Continuing its efforts to enhance tax collections, the State Franchise Tax Board ("FTB") has announced a significant change to the reporting requirements for real property tax deductions.
According to the FTB, commencing for all 2012 tax returns, only the amount based on the "ad valorem" value of a taxpayer's property is deductible. Accordingly, non-ad valorem special assessments, special taxes, including Mello-Roos special tax levies, fees, and charges will not be deductible.
For most counties, these amounts are identified on the tax bills as amounts that do not include a tax rate percentage. The deductible amount is generally identified on property tax bills as the assessed value multiplied by an associated tax rate percentage.
The FTB's policy will likely come as a great surprise to taxpayers whose properties are encumbered by CFD's and non-ad valorem assessments. It has been widely understood that at least the interest on the bonds serviced with levies of special taxes and assessments are deductible. In practice, taxpayers generally deduct all of the special taxes and assessments shown on their tax bills.
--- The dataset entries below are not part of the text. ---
O -2.529 -3.055 -3.274
O -2.529 -8.903 -3.153
O -7.438 -8.285 -3.075
O 2.224 -8.308 -3.109
Li -1.591 -7.097 -2.343
Zn 3.292 -4.269 -2.316
Zn -6.51 -4.245 -2.288
Li -1.643 -1.481 -2.269
O -0.695 -11.113 -1.481
O 4.239 -5.939 -1.453
O -0.599 -5.425 -1.495
O -5.416 -5.796 -1.341
La 6.548 -4.663 -1.277
La -3.181 -4.372 -1.319
La -8.308 -6.893 -1.242
La 1.573 -6.891 -1.21
O -5.138 -8.798 -1.138
O -0.356 -8.345 -1.128
O -5.266 -3.046 -1.145
O -0.425 -2.685 -1.123
O 6.695 -7.12 -0.769
O -7.982 -4.435 -0.795
O 1.83 -4.384 -0.779
O -3.076 -6.765 -0.594
Sb -4.926 -7.206 -0.101
Sb -0.028 -9.947 -0.014
Sb 4.848 -7.164 0.001
Sb 0.005 -4.269 -0.011

One O vacancy (La30Li10O119Sb20Sr10Zn10), loosely relaxed in r2SCAN:
199
Lattice="-6.4885 -5.7032 -9.2108 9.7621 -11.4064 0.0012 -3.2735 -11.4064 9.2095" pbc="T T T"
O 1.415 -15.507 -8.51
O -1.182 -11.266 -8.053
O 3.546 -17.255 -8.048
Sr -3.11 -9.723 -8.018
O -0.935 -13.931 -7.733
O -5.974 -8.804 -7.677
Li -0.034 -15.676 -6.95
Li -0.025 -9.968 -6.915
Zn -4.881 -7.16 -6.905
O 1.003 -17.399 -6.077
O 1.02 -11.687 -6.074
O -3.895 -11.174 -6.065
O -3.92 -5.478 -6.081
La 3.209 -15.929 -5.806
O -3.578 -14.052 -5.757
La -1.61 -12.569 -5.824
La -6.558 -10.222 -5.802
O 1.287 -20.163 -5.722
O 1.298 -14.452 -5.721
O -3.637 -8.382 -5.7
La -1.638 -7.011 -5.688
O 3.466 -18.401 -5.359
O -1.417 -15.799 -5.394
O 3.482 -12.69 -5.349
O -1.427 -10.066 -5.347
Sb 1.645 -18.563 -4.612
Sb -3.259 -15.673 -4.647
Sb 1.658 -12.855 -4.611
Sb -3.273 -9.997 -4.591
Sb -3.255 -4.309 -4.623
O -0.196 -18.671 -3.895
O 4.649 -15.594 -3.884
O -5.113 -15.548 -3.924
O -0.187 -12.957 -3.895
O -5.133 -9.908 -3.866
O -0.178 -7.284 -3.847
O 1.965 -22.65 -3.457
O -2.812 -17.213 -3.493
O 1.969 -16.94 -3.462
La -0.054 -15.453 -3.454
O -2.814 -11.53 -3.452
O 1.972 -11.239 -3.455
O -2.816 -5.854 -3.477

The policy announced by the FTB could also spawn a wave of litigation based on alleged misrepresentations associated with purchases of properties subject to CFD's.
AB 1552, as introduced by Assemblyman Silva, would allow a deduction, under both the Personal Income Tax Law and Corporation Tax Law, of all amounts paid under the Mello-Roos Community Facilities Act of 1982.
This Bill would take effect immediately as a tax levy.